INFO:absl:Field info.splits from disk and from code do not match. Keeping the one from code.
INFO:absl:Field info.module_name from disk and from code do not match. Keeping the one from code.
INFO:absl:Generating dataset mnist (/root/tensorflow_datasets/mnist/3.0.1)
INFO:absl:Dataset mnist is hosted on GCS. It will automatically be downloaded to your
local data directory. If you’d instead prefer to read directly from our public
GCS bucket (recommended if you’re running on GCP), you can instead pass
try_gcs=True to tfds.load or set data_dir=gs://tfds-data/datasets.

INFO:absl:Load dataset info from /root/tensorflow_datasets/mnist/3.0.1.incompleteTCN74M
INFO:absl:Field info.citation from disk and from code do not match. Keeping the one from code.
INFO:absl:Field info.splits from disk and from code do not match. Keeping the one from code.
INFO:absl:Field info.module_name from disk and from code do not match. Keeping the one from code.
INFO:absl:Constructing tf.data.Dataset mnist for split None, from /root/tensorflow_datasets/mnist/3.0.1
2021-07-14 17:07:22.915871: I tensorflow/compiler/mlir/mlir_graph_optimization_pass.cc:116] None of the MLIR optimization passes are enabled (registered 2)

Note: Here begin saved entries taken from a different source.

Computed values

With DFT-PBEsol, we obtain for Al2GaInN4 (space group P-42m) (ε_[001] = -1.6%, uniaxial) an average volume per atom of 12 Å^3/atom.
Calculations on potassium tetrabromopalladate(II) (K2PdBr4) (space group P4/mmm) with DFT-PBEsol yield an average volume per atom of 33 Å^3/atom. In the lab, it shows a volume of 33.79 Å³/atom (diffraction).
Calculations on chalcopyrite copper gallium diselenide (space group I-42d) (pressure: 2 GPa) with DFT-PBE yield an average volume per atom of 22 Å^3/atom. Experiment gives CuGaSe2 (I-42d) at ambient pressure a volume of 21.76 Å³/atom (293 K, diffraction).
Calculations on ordered Hg0.375Zn0.625S (space group P3m1) (biaxially strained by +3% in the (0001) plane) with AM05 yield an average volume per atom of 23 Å^3/atom.
Calculations on BaH2GeO4 (space group I-42d) with DFT-r2SCAN yield an average volume per atom of 13 Å^3/atom.
With DFT-PBE, we obtain for InAl3C3 (space group P-6m2) (-0.75% uniaxial strain along [1-100]) an average volume per atom of 14 Å^3/atom.
Calculations on InBi3SeTe5 (space group Cm) with GFN1-xTB (tight binding) yield an average volume per atom of 30 Å^3/atom.
With DFT-r2SCAN, we obtain for Nb4HfC2N3 (space group R3m) (pressure: 16 GPa) an average volume per atom of 11 Å^3/atom.
Calculations on Pd2Pt2GeSi3 (space group Pm) with DFT-PBEsol yield an average volume per atom of 15 Å^3/atom.
Calculations on ordered Hf0.4Zr0.6N (space group C2/m) with DFT-PBEsol yield an average volume per atom of 12 Å^3/atom.
With PET-OMat-S (machine-learned potential), we obtain for ordered Ta5Ge1.5Si1.5 (space group Fmm2) (ε_[100] = +2%, uniaxial) an average volume per atom of 17 Å^3/atom.
With PET-OMat-S (machine-learned potential), we obtain for CuAu-ordered In0.5Ga0.5P (space group P-4m2) an average volume per atom of 24 Å^3/atom.
Calculations on Ga2AlIn3As6 (space group P31m) with DFT-PBEsol yield an average volume per atom of 25 Å^3/atom.
With DFT-PBE, we obtain for CrW2Ta2Zr (space group C2/m) an average volume per atom of 17 Å^3/atom.
Calculations on Ba2NbTiO6 (space group P4/mmm) with DFT-PBE yield an average volume per atom of 14 Å^3/atom.
With PBE+D3(BJ), we obtain for half-Heusler SnAuMg (pressure: 4.5 GPa) an average volume per atom of 21 Å^3/atom. When SnAuMg (F-43m) at ambient pressure is measured, the volume is 21.95 Å³/atom (diffraction).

DFT results

## manganese nickel arsenide (Mn$_6$Ni$_{16}$As$_7$) [Fm$\bar{3}$m]
r²SCAN results
bulk elastic modulus: 172 GPa

## silver zinc indium telluride (AgZnInTe$_3$) [Cm]
HSE06 with spin-orbit coupling where it matters, at 300 K results
HSE06 hole DOS mass: 0.40 m₀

Within DFT (PBEsol), orthorhombic Ti2ZnB2 in Cmmm is found to have a resistivity ρ at 300 K of 14.4 μΩ·cm.
hexagonal Li2CuP in P6_3/mmc was studied in r2SCAN meta-GGA, where its resistivity ρ at 300 K equals 29.1 μΩ·cm.
tetragonal AcOsN2 in P4/mmm was studied in DFT (PBEsol), where its resistivity ρ at 300 K equals 9.2 μΩ·cm.
Sc2CCl in P63/mmc was studied in DFT (PBEsol), where its resistivity ρ at 300 K equals 28.1 μΩ·cm.
Within r2SCAN meta-GGA, orthorhombic CaRuB4 in Cmmm is found to have a resistivity ρ at 300 K of 28.4 μΩ·cm.
tetragonal YCdPb in I4/mmm was studied in DFT (PBEsol), where its resistivity ρ at 300 K equals 19.6 μΩ·cm.
Within r2SCAN meta-GGA, hexagonal Ni3ZnGa2 in P6/mmm is found to have a resistivity ρ at 300 K of 9.3 μΩ·cm.
Within DFT (PBEsol), BaCd2GeSi in I4mm is found to have a resistivity ρ at 300 K of 34.6 μΩ·cm.
Within r2SCAN meta-GGA, hexagonal SrIn2 in P6_3/mmc is found to have a resistivity ρ at 300 K of 43.0 μΩ·cm.
cubic ZrRuSb in F-43m was studied in DFT (PBEsol), where its resistivity ρ at 300 K equals 55.8 μΩ·cm.
Within DFT (PBEsol), cubic Zr4C3N in Pm-3m is found to have a resistivity ρ at 300 K of 16.7 μΩ·cm.
Within DFT (PBEsol), tetragonal BaMg2PbSn in P4/nmm is found to have a resistivity ρ at 300 K of 21.1 μΩ·cm.
L12 NaPb3 was studied in r2SCAN meta-GGA, where its resistivity ρ at 300 K equals 29.2 μΩ·cm.
hexagonal Zr2GaN in P6_3/mmc was studied in r2SCAN meta-GGA, where its resistivity ρ at 300 K equals 29.1 μΩ·cm.
Within DFT (PBEsol), tetragonal ThMgGe in I4/mmm is found to have a resistivity ρ at 300 K of 19.4 μΩ·cm.
MgIr2Ga in Fm-3m was studied in r2SCAN meta-GGA, where its resistivity ρ at 300 K equals 2.8 μΩ·cm.
Within DFT (PBEsol), hexagonal La2Pd2GeAs in P-6m2 is found to have a resistivity ρ at 300 K of 87.6 μΩ·cm.
Within r2SCAN meta-GGA, LiNi3Sn2 in P6/mmm is found to have a resistivity ρ at 300 K of 11.7 μΩ·cm.
Within DFT (PBEsol), tetragonal LuRhIn5 in P4/mmm is found to have a resistivity ρ at 300 K of 15.6 μΩ·cm.
cubic Y2InAl in Fm-3m was studied in r2SCAN meta-GGA, where its resistivity ρ at 300 K equals 27.0 μΩ·cm.
Within DFT (PBEsol), rhombohedral CeHf3N4 in R-3m is found to have a resistivity ρ at 300 K of 13.2 μΩ·cm.
Within r2SCAN meta-GGA, YNi2Si2 in I4/mmm is found to have a resistivity ρ at 300 K of 16.7 μΩ·cm.
Sr3Rh4Sn4 in I-43m was studied in DFT (PBEsol), where its resistivity ρ at 300 K equals 68.9 μΩ·cm.
Within DFT (PBEsol), MnP-type RhSb is found to have a resistivity ρ at 300 K of 29.8 μΩ·cm.
Within r2SCAN meta-GGA, hexagonal CaNi2Zn3 in P6/mmm is found to have a resistivity ρ at 300 K of 11.5 μΩ·cm.
Within r2SCAN meta-GGA, rhombohedral Li2PdAg2 in R-3m is found to have a resistivity ρ at 300 K of 3.6 μΩ·cm.
cubic Ba3Ir4Ge4 in I-43m was studied in DFT (PBEsol), where its resistivity ρ at 300 K equals 68.5 μΩ·cm.
Within r2SCAN meta-GGA, tetragonal PdPtZn2 in P4/mmm is found to have a resistivity ρ at 300 K of 3.6 μΩ·cm.
hexagonal KBa4Zn2Al3Bi in P-6m2 was studied in r2SCAN meta-GGA, where its resistivity ρ at 300 K equals 36.6 μΩ·cm.
Within r2SCAN meta-GGA, full-Heusler LuNi2Sn is found to have a resistivity ρ at 300 K of 46.2 μΩ·cm.
Within r2SCAN meta-GGA, cubic RhCu7Be8 in Pm-3m is found to have a resistivity ρ at 300 K of 9.8 μΩ·cm.
Within DFT (PBEsol), tetragonal LiAl2 in I4/mmm is found to have a resistivity ρ at 300 K of 7.4 μΩ·cm.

Task: estimate the DFT-PBEsol result for Pb4S7O (R3) (remark: doubtful: the cell and its end members may not have kept one structure).
Answer: alloy formation enthalpy from the Pa-3 parent compounds PbO2 and PbS2 93.71 meV/atom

HSE06 predicts that Sn$_2$VTa (space group I4mm) has a min. optical phonon freq. at Γ (imag. as negative) of 50.29 cm⁻¹.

Simulation summary

Calculations on Al<sub>5</sub>Ni<sub>4</sub>Pt (P4/mmm) with r2SCAN yield a nearest neighbours (Ni–Al) of 2.48 Å and a nearest neighbours (Pt–Al) of 2.65 Å.

With r2SCAN, we obtain for B<sub>3</sub>Cu<sub>3</sub>Pt<sub>4</sub> (I-43d) a nearest neighbours (Pt–B) of 2.15 Å and a nearest neighbours (Cu–B) of 2.38 Å.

2021-07-14 17:07:22.916398: I tensorflow/core/platform/profile_utils/cpu_utils.cc:112] CPU Frequency: 2299995000 Hz
INFO:tensorflow:Collective batch_all_reduce: 1 all-reduces, num_devices = 1, group_size = 3, implementation = AUTO, num_packs = 1
INFO:tensorflow:Collective batch_all_reduce: 1 all-reduces, num_devices = 1, group_size = 3, implementation = AUTO, num_packs = 1
WARNING:tensorflow:/job:worker/replica:0/task:1 seems down, retrying 1/3
WARNING:tensorflow:/job:worker/replica:0/task:1 seems down, retrying 1/3
WARNING:tensorflow:/job:worker/replica:0/task:1 seems down, retrying 2/3
WARNING:tensorflow:/job:worker/replica:0/task:1 seems down, retrying 2/3
ERROR:tensorflow:Cluster check alive failed, /job:worker/replica:0/task:1 is down, aborting collectives: Deadline Exceeded

Hi Lucas! Welcome to Discourse! Are the pods already marked as Running in the previous section before you run this command? If not, please check if you’ve updated the image and args entries in the tfjob.yaml file. That is usually the problem here. You can use the Cloud Shell Editor to navigate through the files and edit it again if needed. Hope this helps!